Hot cars –an underestimated risk

04. Jul 2017 | Industry + More

It’s a sight you sadly see all too often: drivers who leave their dogs or even children in the car in spite of the blazing sunshine before claiming they “just wanted to fetch something quickly”. Hot cars – a risk which is easily underestimated, as cars heat up more quickly in summer than you may think.

With an outside temperature of 30 °C, a car can heat up to 46 °C within just 30 minutes in direct sunlight. This temperature range is already life-threatening. After around an hour, the temperature would already be as high as 56 °C. With higher outside temperatures, the level reached in the car within as little as 10 minutes would already be at a life-threatening level for children and dogs.

Life-threatening temperatures after just a few minutes

Yet the level of heat in cars can even pose a threat to life at considerably lower outside temperatures. At very mild outside temperatures of just 20 °C, cars can nonetheless heat up extremely quickly in direct sunlight: the mercury can hit a life-threatening 46 °C after 60 minutes.
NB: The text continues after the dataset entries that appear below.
First-principles data

Within harmonic transition-state theory on RPBE//rev-vdW-DF2, Al(N(CH3)2)2(C5H7O2)* → Al(N(CH3)2)2* + C5H7O2* on RhAl(110) (Al/Rh termination, C5H7O2 = acetylacetonate) (acac: acetylacetonate) (remark: the saddle has no imaginary mode on a rigid slab; the barrier may be too low, as DFT didn't follow the whole path; a much lower path may exist) is found to have a log₁₀(k_−1/s⁻¹), reverse step, per site with θ = 1 for each reacting adsorbate, T = 300 °C of 3.2 and a common logarithm of the reaction probability per molecule striking the surface from the gas at 300 °C of -24.2.

Within r2SCAN+rVV10, initially bare α-Al2O3(0001), after adsorbing 7.3 HF per nm² (1.37 nm² cell) (remark: a rebuilt layer, which a real surface needn't reach; from a provisional projection) is found to have a mean ICOHP per H-O bond, added H with 1 O neighbors of -9.14 eV and a mean ICOBI per H–O bond, added H with 1 O neighbors of 0.75.

SiCl4 at the mono-H-terminated Si(111) surface, one H per topmost Si (non-dissociative adsorption, θ = 0.87 nm⁻²) was studied in r2SCAN+rVV10, where its adsorbate net charge from Bader analysis equals -0.01 e and its shift in the local vacuum level above the surface upon adsorption equals -0.04 eV.

Within binary-encounter-Bethe (BEB) theory on Hartree-Fock orbitals with an ωB97M-V threshold, gaseous FeCl(CO)3 (name: tricarbonylchloroiron) (remark: not checked against measurements; Hartree-Fock's electronic state may differ from DFT's; a ground state's spin is unsure) is found to have a total ionisation cross section σ_ion for 10 eV electrons of 0.0747 Å², a total ionisation cross section σ_ion for 12 eV electrons of 0.390 Å², a total ionisation cross section σ_ion for 15 eV electrons of 1.44 Å², a total ionisation cross section σ_ion for 20 eV electrons of 3.37 Å², a total ionisation cross section σ_ion for 30 eV electrons of 7.45 Å² and a total ionisation cross section σ_ion for 50 eV electrons of 11.6 Å².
Calculated properties

CHGNet 0.3.0 (machine-learned potential) run on Ga6Te5Se, nanosheet (remark: doubtful: the cell and its end members may not have kept one structure) finished: energy of mixing from GaSe and GaTe as such sheets = 4.543 meV/atom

We ran PET-OMAD-S (machine-learned potential) on InV4C3 (space group P63/mmc) and found that its shear modulus (Hill average) is 122.1 GPa, its Young's modulus (Hill average) is 304.4 GPa, its elastic constant C11 is 368.8 GPa, its elastic constant C12 is 109.0 GPa, its elastic constant C13 is 129.6 GPa and its elastic constant C33 is 330.5 GPa.
As measured, unstrained GaCuSSe (I-42d) has an optical gap of 1.92 eV (absorption). When GaCuSSe (space group Cc) ((001) in-plane biaxial strain of +1.5%) is calculated with HSE06+D3(BJ)-ATM, the calculated band gap is 1.47 eV.
When ordered W0.5Mo0.5O3 (space group P21/m) ((001) in-plane biaxial strain of +2%) is calculated with DFT-LDA, the calculated band gap is 0.00 eV.
We ran SCAN on Ge2Si (space group C2/m) (+1% biaxial strain in the (001) plane) and found that its energy relative to the unstrained cell is 2.245 meV/atom and its mean in-plane stress, positive in tension is 1.694 GPa.
When Ca6PSbCl6 (space group P4/mmm) is calculated with PET-OMAD-S (machine-learned potential), the shear modulus (Hill average) is 25.19 GPa, the Young's modulus (Hill average) is 62.07 GPa, the elastic constant C11 is 92.38 GPa, the elastic constant C12 is 11.65 GPa, the elastic constant C13 is 11.78 GPa and the elastic constant C33 is 92.15 GPa.
In experiments on CdS (P63mc), the volume is 25.12 Å³/atom (diffraction). When wurtzite cadmium(II) sulfide is calculated with RPBE, the volume is 27.1 Å³ per atom.
We ran HSE06@PBE on a two-dimensional (2D) nanosheet of In6TeS5 (uniaxially strained by +1.5% along a shortest lattice vector, transverse dimensions unchanged) (remark: doubtful) and found that its ionization potential is 6.72 eV.
In the lab, unstrained Ba2ZrTiO6 (alloy, Pm-3m) shows a band gap of 3.3 eV (diffuse reflectance). We ran RPBE on Ba2ZrTiO6 (space group Pmm2) (+1% biaxial strain in the (010) plane, other dimensions held) and found that its calculated band gap is 2.37 eV.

Computed values

| compound | space group | method | K$_0$ [GPa] | lab value |
|---|---|---|---|---|
| orthorhombic LiTiO(PO$_4$) | - | DFT (r2SCAN) | 111 | - |
| lanthanum aluminum iodide (La$_3$Al$_2$I$_4$) | P2$_1$/m | DFT (r2SCAN) | 15 | - |
| Bi2 Cl1 O4 Y1 | P4/mmm | r2SCAN+rVV10 | 83 | - |
| Gd2S3-type Y2O3 | Pnma | DFT (r2SCAN) | 156 | Y2O3 (C-type cubic bixbyite, Ia-3): bulk modulus = 147 GPa (powder, high-pressure XRD) |
| TiMn20Si7 | R-3 | DFT (r2SCAN) | 198 | - |
| K4 O5 Te1 | I4 | DFT (r2SCAN) | 29 | - |
| B2 Hf2 N1 | R-3m | DFT (r2SCAN) | 265 | - |
| zirconium beryllium boride (Zr$_4$BeB$_7$) | P6/mmm | DFT (r2SCAN) | 225 | - |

DFT results

Calculations on Mg₃Pb₄S₃Se₄ in R3m with AM05 yield a hole effective mass m_h* harmonically averaged over directions of 0.241 mₑ.

With optB88-vdW, we obtain for CH₄N₂S in P2₁2₁2 (remark: doubtful) a hole effective mass m_h* harmonically averaged over directions of 1.855 mₑ.

Calculations on Os₂SSb₂Te in P1̄ with DFT-r2SCAN yield a hole effective mass m_h* harmonically averaged over directions of 0.641 mₑ.

Calculations on Cl₄CsH₂K in I422 with OFR2 yield a hole effective mass m_h* harmonically averaged over directions of 1.344 mₑ.

With TM, we obtain for C₆H₈In₂O₄ in P1̄ (remark: doubtful) a hole effective mass m_h* harmonically averaged over directions of 1.599 mₑ.

With DFT (LDA), we obtain for Bi₂Ge₃Te₆ in R3̄m (+3.6% shear deformation between [11̄00] and [0001]) a hole effective mass m_h* harmonically averaged over directions of 0.049 mₑ, an elastic strain energy of 4.467 meV atom⁻¹ and a shearing stress of 1.090 GPa.

With DFT-r2SCAN, we obtain for CaCs₂Mn₂Te₄ in C2/m (remark: doubtful) a hole effective mass m_h* harmonically averaged over directions of 0.630 mₑ.

Calculations on rhombohedral S (+1.5% equibiaxial strain in (0001)) with DFT (LDA) yield a hole effective mass m_h* harmonically averaged over directions of 1.855 mₑ, an elastic strain energy of 1.373 meV atom⁻¹ and a mean in-plane stress σ_∥ (positive = tensile) of 0.778 GPa.

Calculations on AuCs₄O₂RbSe in P4/mmm with DFT-PBEsol (remark: doubtful) yield a hole effective mass m_h* harmonically averaged over directions of 1.614 mₑ.

With DFT-r2SCAN, we obtain for Al₅Ga₃N₈ in C222 (remark: doubtful) a hole effective mass m_h* harmonically averaged over directions of 0.594 mₑ.

With WC, we obtain for Cl₄CuGa in I4̄ (remark: doubtful) a hole effective mass m_h* harmonically averaged over directions of 4.342 mₑ.

With SG4, we obtain for BaHf₄O₁₂Sr₃ in Amm2 (remark: doubtful) a hole effective mass m_h* harmonically averaged over directions of 1.987 mₑ.

Calculations on Bi₄S₃Te₃ in Cm (+1.5% equibiaxial strain in (0001)) with rev-vdW-DF2 (remark: doubtful: it relaxed to a cell whose proportions differ from the given one's by over 8%) yield a hole effective mass m_h* harmonically averaged over directions of 0.390 mₑ, an elastic strain energy of 3.189 meV atom⁻¹ and a mean in-plane stress σ_∥ (positive = tensile) of 1.120 GPa.

With HSE06+D3, we obtain for O2IF in Cc a hole effective mass m_h* harmonically averaged over directions of 1.976 mₑ.

With DFT-PBEsol, we obtain for Sr2Nb2O7 in Cmc21 (-3% uniaxial strain along [100], other dimensions held) a hole effective mass m_h* harmonically averaged over directions of 1.917 mₑ, an elastic strain energy of 12.75 meV atom⁻¹ and a longitudinal stress in uniaxial tension (+) or compression (−) of -9.511 GPa.

Calculations on Sr2SeI2 in P-3m1 with MVS yield a hole effective mass m_h* harmonically averaged over directions of 0.772 mₑ and a median energy of optical excitations of 7.696 eV.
Simulation summary

1. 1T'''-MoS2: DD-RSH-CAM with spin-orbit coupling calculated band gap 0.82 eV
2. TaNb3C4 [Pm-3m], spin-orbit: if heavy: derived from Eliashberg theory (on r2SCAN's linear response, with PBEsol's spin-orbit correction) pair-breaking current density in the absence of defects 211 MA/cm²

Simulation summary

| crystal | space group | functional | V/N [Å³/atom] |
|---|---|---|---|
| CrFe5Tl2 | I4/mmm | PET-OMat-S (machine-learned potential) | 15 |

Computed values

Br6 Cs1 Hg1 La1 (P312), at 1 GPa | DFT-PBEsol | calculated bandgap: 2.00 eV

First-principles data

| compound | symmetry | system | theory | mean density of states in a window of roughly ±0.2 eV centred on E_F [states/eV per atom] |
|---|---|---|---|---|
| ZrNbCAs (11-20) | P-3m1, #164 | thickness t = 6.7 Å | optB88-vdW | 0.430 |
| VMoRu | P4/nmm | (101) surface, 11.5 Å film | HSE06 | 0.603 |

Simulation summary

According to DFT (r2SCAN), Sn$_{2}$ZnBa$_{8}$ in C2/m, #12 has a magnetic moment per atom of 0.00 Bohr magnetons per atom.

At the DFT (r2SCAN) level, Ga$_{4}$RhHf in Cmcm, #63 shows a lightness (L*) of 81, a CIE 1976 a* coordinate of -1, a yellowness (b*) of 3 and a CIELAB chroma of 3.

According to r2SCAN+rVV10, 2H-vanadium ditelluride has a vanadium 3d occupation number per atom of 3.9, a centroid of the occupied V 3d PDOS (E$_{F}$ = 0) of -1.79 eV, a tellurium 5s occupation number per atom of 1.9, a centroid of the occupied Te 5s PDOS (E$_{F}$ = 0) of -11.28 eV, a tellurium 5p occupation number per atom of 4.3 and a centroid of the occupied Te 5p PDOS (E$_{F}$ = 0) of -2.94 eV.

At the DFT (r2SCAN) level, In$_{3}$PdSc$_{3}$Ge$_{2}$ in P$\bar{6}$2m, #189 shows an electric field gradient (EFG) V$_{zz}$ at germanium nuclei of -8.45 ×10²¹ V/m², an EFG asymmetry parameter η at the Ge site of 0.00, an unsigned quadrupole coupling constant (QCC) of Ge of 40.0 MHz and a Ge NQR frequency ν$_{NQR}$ (highest line) of 6.67 MHz.

At the DFT (r2SCAN) level, Y$_{3}$Sr in P$\bar{6}$m2, #187 shows an interband contribution to ε$_{2}$ at 0.5 eV of 34, an interband contribution to ε$_{2}$ at 0.75 eV of 33, an interband contribution to ε$_{2}$ at 1 eV of 23, an interband contribution to ε$_{2}$ at 1.25 eV of 23, an interband contribution to ε$_{2}$ at 1.5 eV of 21 and an interband contribution to ε$_{2}$ at 2 eV of 18.

According to DFT (r2SCAN), PdYSrSe$_{3}$ in Cmcm, #63 has an absorption cross section per unit volume of a small sphere in water from 400 to 700 nm of 5.3 μm²/μm³ and an absorption cross section per unit volume of a small sphere in water from 700 to 1350 nm of 8.9 μm²/μm³.

According to DFT (r2SCAN), Cu$_{5}$Ge$_{2}$ in R$\bar{3}$m, #166 has a copper 3d occupation number per atom of 9.7, a centroid of the occupied Cu 3d PDOS (E$_{F}$ = 0) of -3.44 eV, a germanium 4s occupation number per atom of 1.6, a centroid of the occupied Ge 4s PDOS (E$_{F}$ = 0) of -9.39 eV, a germanium 4p occupation number per atom of 3.5 and a centroid of the occupied Ge 4p PDOS (E$_{F}$ = 0) of -4.03 eV.

According to DFT (r2SCAN), RhRuMoW in Pmmm, #47 has a bulk modulus B of 307 GPa.

At the DFT (r2SCAN) level, K2ZnGeF6 in R-3 shows an energy above the convex hull of 151 meV atom⁻¹, a cohesion energy of 3.85 eV/atom and a theoretical density of 3.69 g/cm³.

According to DFT (r2SCAN), CoSr$_{3}$ON$_{2}$ in P4/mmm, #123 has an unsigned quadrupole coupling constant (QCC) of O of 0.887 MHz, an O NQR frequency ν$_{NQR}$ (highest line) of 0.266 MHz, an electric field gradient (EFG) V$_{zz}$ at nitrogen nuclei of -1.90 ×10²¹ V/m², an EFG asymmetry parameter η at the N site of 0.04, an unsigned quadrupole coupling constant (QCC) of N of 0.937 MHz and a N NQR frequency ν$_{NQR}$ (highest line) of 0.711 MHz.

At the DFT (r2SCAN) level, lead germanate (Pb$_{5}$Ge$_{3}$O$_{11}$) in P$\bar{6}$, #174 shows a DOS effective mass m$_{d}$* of the conduction band of 7.4 mₑ, a conduction band effective density of states N$_{c}$ at room temperature of 5.1e+20 per cm³, a CB1–CB2 separation of 0.20 eV, an effective mass of a hole (m*$_{h}$) of 14 mₑ, a density of states effective mass of holes of 5.7 mₑ and an effective valence band density of states (300 K) of 3.5e+20 per cm³.

At the DFT (r2SCAN) level, ZnRuNiMn in P4mm, #99 shows a magnetic moment per atom of 0.86 Bohr magnetons per atom.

Computed values

| Formula | Space group | Case | Method | Remark | Result |
|---|---|---|---|---|---|
| MgTiO<sub>3</sub> (magnesium metatitanate) | P-1 | (010) surface, 9.7 Å film | sX-LDA | doubtful: it includes the strain energy of another functional's geometry | surface energy 1.3 J/m² |
| Pt-Pd-Ni compound PtPd<sub>4</sub>Ni<sub>4</sub> | I4/mmm | point defect Fe<sub>Ni</sub>, 1 in 12 | DFT (r2SCAN) | - | lattice constant a 8.086 Å; lattice constant c 3.662 Å; mean distance from the doped site to its 12 nearest neighbours 2.643 Å; change in volume per atom 0.431 % |
| Y6Si2SbTe3 | P-1 | Ga substituting for Si, 1 in 6 | PET-OMAD-S (machine-learned potential) | - | substitution energy 0.9 eV |
| BiSeI (bismuth selenoiodide) | Pnma | (010) surface, 8.5 Å film | DFT (r2SCAN) | - | surface energy 0.2 J/m² |
| ordered In<sub>0.4</sub>Ga<sub>0.6</sub>Sb | I-4m2 | neutral point defect V<sub>Ga</sub> (site 2 of 2), 30-atom cell | DFT (r2SCAN) | - | mean outward shift of the defect site's first shell of neighbours -0.246 Å; largest shift of a host atom 0.278 Å |
| calcium tungsten nitride (Ca<sub>3</sub>WN<sub>3</sub>) | P6<sub>3</sub>/m | (0001) surface, 10.0 Å film | DFT-PBEsol | - | work function 2.9 eV |
| Cs<sub>2</sub>LiO<sub>4</sub>P | Cmc2<sub>1</sub> | point defect Pt<sub>Li</sub>, 1 in 4 | hybrid DFT (HSE06) | - | substitution energy 5.4 eV |
| magnesium zirconium nitride (MgZr<sub>3</sub>N<sub>4</sub>) | I4/mmm | (100) surface, 6.8 Å film | DFT (r2SCAN) | - | mean distance to the nearest neighbour 2.190 Å; distance between the film's outermost nuclei 4.657 Å; shortest distance between two atoms 2.138 Å |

bare Ru(0001) versus amorphous SiO2 with 4.1 OH per nm², initial uptake of tetrakis(dimethylamido)titanium after the inhibitor aniline (100 Pa; a layer with a one-molecule gap in each cell wherever it stays), precursor at 10 Pa; transition-state theory on optB88-vdW//r²SCAN+rVV10 (no better than guessing on published processes) (remark: r2SCAN+rVV10 missed its lab check on sticking probabilities; first steps on ideal surfaces, not a film's selectivity; one patch of a glass that a learned potential made; the slab has a lower form; this approach missed its lab check on selectivity; uptake on Ru(0001) may be too high; uptake on SiO2 may be too high); log10 of the ratio of the uptake rate on Ru(0001) to that on SiO₂ at 150 °C: 0.0; log10 of the ratio of the uptake rate on Ru(0001) to that on SiO₂ at 250 °C: 0.0; log10 of the ratio of the uptake rate on Ru(0001) to that on SiO₂ at 350 °C: 0.0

r2SCAN predicts that Sc2ZnO4 (space group R3m) (at 8 GPa) has a cell volume per atom of 11.7 A^3/atom. r2SCAN predicts that Li2Nb2Se3Te (space group P3m1) has a lowest optical phonon frequency at Γ (imaginary shown as negative) of 40.77 cm⁻¹. rev-vdW-DF2 gives SnTiPtSe6 (space group R3) a density of states within about 0.4 eV of the Fermi energy of 0.393 states/eV per atom and a Γ-point frequency of the computational cell's topmost phonon branch of 229.7 cm⁻¹. HSE06 gives HfSn2O6 (space group P-31m) (-1.2% uniaxial strain along [0001]) a calculated smallest valence-to-conduction band gap at the same k-point of 4.817 eV, an E_strain of 0.904 meV/atom and a stress along the uniaxial loading direction (positive for tension) of -1.987 GPa. HSE06 predicts that BaRhCoP2 (space group I-4m2) has a cell volume per atom of 18.3 A^3/atom. r2SCAN gives Hf4BN3 (space group Pm-3m) (remark: doubtful: two programs disagree under PBEsol) a formation energy from the elements of -1.67 eV atom⁻¹. SevenNet-0 (machine-learned potential) gives NaCuHgSnSe4 (space group I-4) (-1.2% biaxial strain in the (110) plane) a lowest optical phonon frequency at Γ (imaginary shown as negative) of 26.08 cm⁻¹. PBEsol predicts that Mg3ZnSi2O8 (space group R-3m) has a B_0 of 187 GPa. PBEsol gives CuPtAgAl (space group F-43m) (remark: doubtful: the cell is unstable against strain in DFT) an elastic modulus C11 of 157.9 GPa, an elastic modulus C12 of 173.7 GPa and an elastic modulus C44 of 53.14 GPa. BLYP predicts that NiAuCu2 (space group R3m) has a formation energy from the elements of 0.14 eV atom⁻¹. r2SCAN predicts that Ag2ZnSnSTe3 (space group Cm) has a cell volume per atom of 29.6 A^3/atom. r2SCAN gives beta-Co2As2O7 (at 15 GPa) (remark: doubtful: the cells may be in different spin or electronic states, so their differences needn't come from the stated change) a cell volume per atom of 10.6 A^3/atom. Experiment gives Co2As2O7 (P-1) at ambient pressure a volume of 11.81 Å³/atom (295 K, diffraction).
Calculated properties

## α-Al$_2$O$_3$, complex formed by a substitutional silicon impurity at the aluminum site and interstitial hydrogen (Si$_\text{Al}$–H$_\text{i}$), charge state 0
DFT (r2SCAN) results
Bader charge on a single Al atom at 2.9 Å from the defect centre: 2.51 e
Bader charge on a single Al atom at 3.0 Å from the defect centre: 2.51 e
Bader charge on a single Al atom at 3.1 Å from the defect centre: 2.51 e
q$_{Bader}$(Al) averaged over 2 atoms 3.2 Å from the defect center: 2.51 e
Bader charge on a single Al atom at 3.3 Å from the defect centre: 2.51 e
Bader charge on a single O atom at 4.2 Å from the defect centre: -1.66 e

First-principles data

## NaNbO3 [R3c]
QSGW results
theoretical band gap: 5.77 eV
measured: NaNbO3 (Pbcm): band gap 3.78 eV (295 K, spectroscopic ellipsometry)

## Hg2TaNbO6 [P1]
HSE results
heat of formation: -2.08 eV/atom

## InGa5S8 [Cc], temperature: 300
Boltzmann equation in r2SCAN+rVV10 results
isotropically averaged lattice contribution to the thermal conductivity at 300 K (vdW-corrected r2SCAN): 0.81 W/(m·K)
lattice thermal conductivity along the least conductive direction at 300 K (BTE, r2SCAN): 0.66 W/(m·K)
highest-to-lowest directional ratio of lattice thermal conductivity κ_l at 300 K obtained by solving the BTE with r2SCAN force constants: 1.43
average phonon broadening relative to mode frequency at 300 K from the BTE with the r2SCAN functional: 2.80 %
coherence fraction κ_C/(κ_P + κ_C) at 300 K from r2SCAN BTE calculations: 25.00 %

## (01-11) SnBi2Sb2 surface [P-3m1]
r²SCAN results
surface energy: 0.34 J/m^2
Calculated properties

- vacancy-ordered double perovskite Cs2TeCl6 (Fm-3m): HSE06@PBE computed band gap Eg 3.39 eV; vs experimental value: optical gap 2.51 eV (powder, optical absorption edge)
- Ru7Ni (Im-3m, cubic): DFT-PBEsol formation energy per atom 0.60 eV/atom
- Pb2HfSnO6 (P4mm, tetragonal): DFT-PBEsol hole effective mass mh* harmonically averaged over directions 0.925 m₀
- NaGdO2 (I41/amd, tetragonal), +3% biaxial strain in the (001) plane: DFT (r2SCAN) computed band gap Eg 3.92 eV
- InTe (Fm-3m), at 3 GPa: DFT-PBE (remark: without LO-TO splitting) highest phonon wavenumber at q = 0 (without LO–TO splitting) 96 cm^-1
- MgHgTe2 (R3m, rhombohedral): BLYP (remark: without LO-TO splitting) highest phonon wavenumber at q = 0 (without LO–TO splitting) 220 cm^-1
- WMoSe2Te2 (P3m1, trigonal): hybrid DFT (HSE06) (remark: doubtful: the k-points may have missed a band edge, or a crossing of bands) computed band gap Eg 0.93 eV
- HgZnTe2 (R3m): Stillinger-Weber (force field) volume per atom 30.9 Å³ per atom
[r2SCAN] cubic Hf15ZrO32 (space group #229): magnetic moment = 0.00 μB per atom
[r2SCAN+rVV10] rutile magnesium difluoride: magnetic moment = 0.00 μB per atom
[r2SCAN] Ba2CdSe3 (space group Pnma): magnetic moment = 0.00 μB per atom
[r2SCAN+rVV10] orthorhombic LiYbSb (space group #62): magnetic moment = 0.00 μB per atom
[HSE06] orthorhombic AgMgInSe3 (space group #20): magnetic moment = 0.00 μB per atom
[r2SCAN] BaGa2O4 (space group P63): magnetic moment = 0.00 μB per atom
[r2SCAN+rVV10] L10 PdZn (space group #123): magnetic moment = 0.00 μB per atom
[r2SCAN] orthorhombic Sr2Cu5Al5 (space group #65): magnetic moment = 0.00 μB per atom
Simulation summary

| compound | symmetry | theory | remark | energy of mixing from Pb4MgS3Se2 and Pb4MgTe3Se2 in the I4mm structure [meV/atom] |
|---|---|---|---|---|
| ordered Pb4MgTe2.5S0.5Se2 | Amm2 | r²SCAN | doubtful: the cell and its end members may not have kept one structure | 19.08 |
| ordered Pb4MgTe0.5S2.5Se2 | Amm2 | HSE06 | doubtful: the cell and its end members may not have kept one structure | 23.55 |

First-principles data

r²SCAN run on Y2Ni4Ga3Ge (P-4m2) finished: calculated bandgap = 0.0 eV
HSE06 run on Ra2LuPuO6 (Fm-3m) finished: calculated bandgap = 3.0 eV
HSE06 run on AuP3 (Pmmn) finished: calculated bandgap = 0.0 eV
r2SCAN+rVV10 run on Rb2Np2SnSe6 (C2/m) finished: calculated bandgap = 0.6 eV
HSE06 run on LiRa4Sb3O12 (Im-3m) finished: calculated bandgap = 3.2 eV
r²SCAN run on Y3Mg3IrPt2 (P-62m) finished: calculated bandgap = 0.0 eV
r²SCAN run on CaInIrO6 (P-31c) finished: calculated bandgap = 0.0 eV
HSE06 run on rubidium fluorosulfite (P21/m) finished: calculated bandgap = 5.8 eV
HSE06 run on SbO2F (Pnna) finished: calculated bandgap = 3.5 eV
r²SCAN run on Ba3CuIn2 (C2/c) finished: calculated bandgap = 0.0 eV
HSE06 run on Fr5AgSb2 (R-3m) finished: calculated bandgap = 0.8 eV
HSE06 run on HgZnS2 (Pmc21) finished: calculated bandgap = 1.6 eV
r2SCAN+rVV10 run on Cs3La2ScSe6 (C2/m) finished: calculated bandgap = 2.2 eV
r²SCAN run on Ca2Ir4PtB4 (Fmmm) finished: calculated bandgap = 0.0 eV
r²SCAN run on YNi2Te3 (P21/m) finished: calculated bandgap = 0.0 eV
r²SCAN run on BaCaZn4 (Immm) finished: calculated bandgap = 0.0 eV
r2SCAN+rVV10 run on C16H4F10N4 (P-1) finished: calculated bandgap = 2.2 eV
r2SCAN+rVV10 run on RbTl2SnBr5 (Cmcm) finished: calculated bandgap = 2.3 eV
r2SCAN+rVV10 run on K3Pm2DySe6 (C2/m) (remark: 4f levels left out) finished: calculated bandgap = 2.2 eV
HSE06 run on Mg2Pt4Si3 (Cmce) finished: calculated bandgap = 0.0 eV
r²SCAN run on BaPt2GaSi (P4/nmm) finished: calculated bandgap = 0.0 eV
HSE06 run on C5H5BrCuIN2 (P21/c) finished: calculated bandgap = 2.9 eV
r²SCAN run on PbTa3(PO4)6 (R3) finished: calculated bandgap = 0.5 eV
HSE06 run on Mg3In2S6 (R3) finished: calculated bandgap = 2.7 eV
HSE06 run on YMg2SnN (P4/mmm) finished: calculated bandgap = 0.0 eV
HSE06 run on C20H28N2O10 (P-1) finished: calculated bandgap = 4.5 eV
r²SCAN run on LaAu5Ga2Sn (P4/mmm) finished: calculated bandgap = 0.0 eV
HSE06 run on AuRhS2 (P2/c) finished: calculated bandgap = 1.0 eV
HSE06 run on Ca3SeS2 (P-3m1) finished: calculated bandgap = 3.1 eV
r²SCAN run on FeRhPtGa (I-4m2) finished: calculated bandgap = 0.0 eV
HSE06 run on C13H14N2O2S (P21) finished: calculated bandgap = 4.2 eV
r²SCAN run on Y4Ni3In16 (P4/mmm) finished: calculated bandgap = 0.0 eV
{"compound": "O/Ir(111) (ε = +6%)", "method": "PET-MAD (a learned potential)", "adsorption energy E_ads of O at 1/4 monolayer [eV]": -3.44, "differential O adsorption energy from 1/4 to 1/2 ML [eV]": -2.51, "E_ads(O) from 1/2 to 1 ML [eV]": -1.73, "ω⊥ of adsorbed O at θ = 1/4 ML [cm^-1]": 384}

Formula	Space group	System	Theory	Volume per atom [A^3/atom]	experiment
In4NP2As	Pm, No. 6	-	HSE06	23	-
Cd2PbRb2S4	C2/m, No. 12	-	HISS	29	-
ordered HgS0.75Te0.25	R3m, No. 160	-	vdW-DF2	32	-
Mn2SrBa2O8	R-3m, No. 166	(0001) plane strained biaxially by -0.75%	r2SCAN+rVV10	15	-
PbSnCd2Sb4	I-4, No. 82	-	r2SCAN	36	-
ScLuYb6O2	Fm-3m, No. 225	-	HSE06	26	-
ZnZr2N	Cmcm, No. 63	-	PBEsol	15	-
AlCuPt2	Pmmm, No. 47	-	PET-OMAD-S (machine-learned potential)	14	-
Pb2HgI4	C2/m, No. 12	-	HSE06	57	-
CuPtZr4	P4/mmm, No. 123	-	r2SCAN	20	-
NiHg	Pm-3m, No. 221	(001) plane strained biaxially by -2.25%	HISS	15	unstrained NiHg (P4/mmm): volume = 13.99 Å³/atom (diffraction)
BiLaNa2S4	P2/m, No. 10	-	r2SCAN	25	-
Ir2Ti2Y	Fmmm, No. 69	-	PET-OMat-S (machine-learned potential)	19	-
LiAuNb	Cmme, No. 67	3 GPa	PET-OMat-S (machine-learned potential)	16	-
Rh2LaGe2	I4/mmm, No. 139	-	r2SCAN	19	-
NaIO3	P63	-	vdW-DF3-opt2	16	NaIO3 (Pna21): volume = 14.94 Å³/atom (diffraction)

With detailed balance with unit sticking on rev-vdW-DF2, we obtain for SiH2F2 adsorbed on Mo/Si-terminated tetragonal MoSi2(110) (remark: this method missed its lab check on binding energies) a log10 of the thermal desorption rate constant k_des in s⁻¹ at 200 °C of 3.1, a log10 of the thermal desorption rate constant k_des in s⁻¹ at 300 °C of 5.4 and a log10 of the thermal desorption rate constant k_des in s⁻¹ at 400 °C of 7.0.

Incidentally, it makes absolutely no difference whether one or several of the windows are opened a crack in this case. That’s simply not enough to ensure adequate air circulation and cooling!

Temperature development in a vehicle

In an emergency situation, passers-by are entitled to smash windows

In an emergency, passers-by are entitled to smash the windows if a child is left alone in a car in high temperatures. This classes as “emergency assistance”.

However, it isn’t just cars that are parked in the sun that can become a hazard. Generally speaking, the heat in summer can cause drivers to become tired and let their concentration slip. Health problems await and the risk of having an accident increases.

8 Tips for dealing with hot cars

  • Open the doors to ventilate a vehicle thoroughly before entering it.
  • Then close the windows and sunroof before activating the A/C system.
  • The air flow from the A/C system should not be directed straight at the body.
  • It is also important not to cool the vehicle interior down too dramatically, thereby causing the difference between the inside and outside temperature to become too high.
  • Ideally, temperatures should lie between 21 °C and 23 °C.
  • Park in the shade.
  • Avoid the heat around midday.
  • Undertake longer journeys with the car in the morning or evening.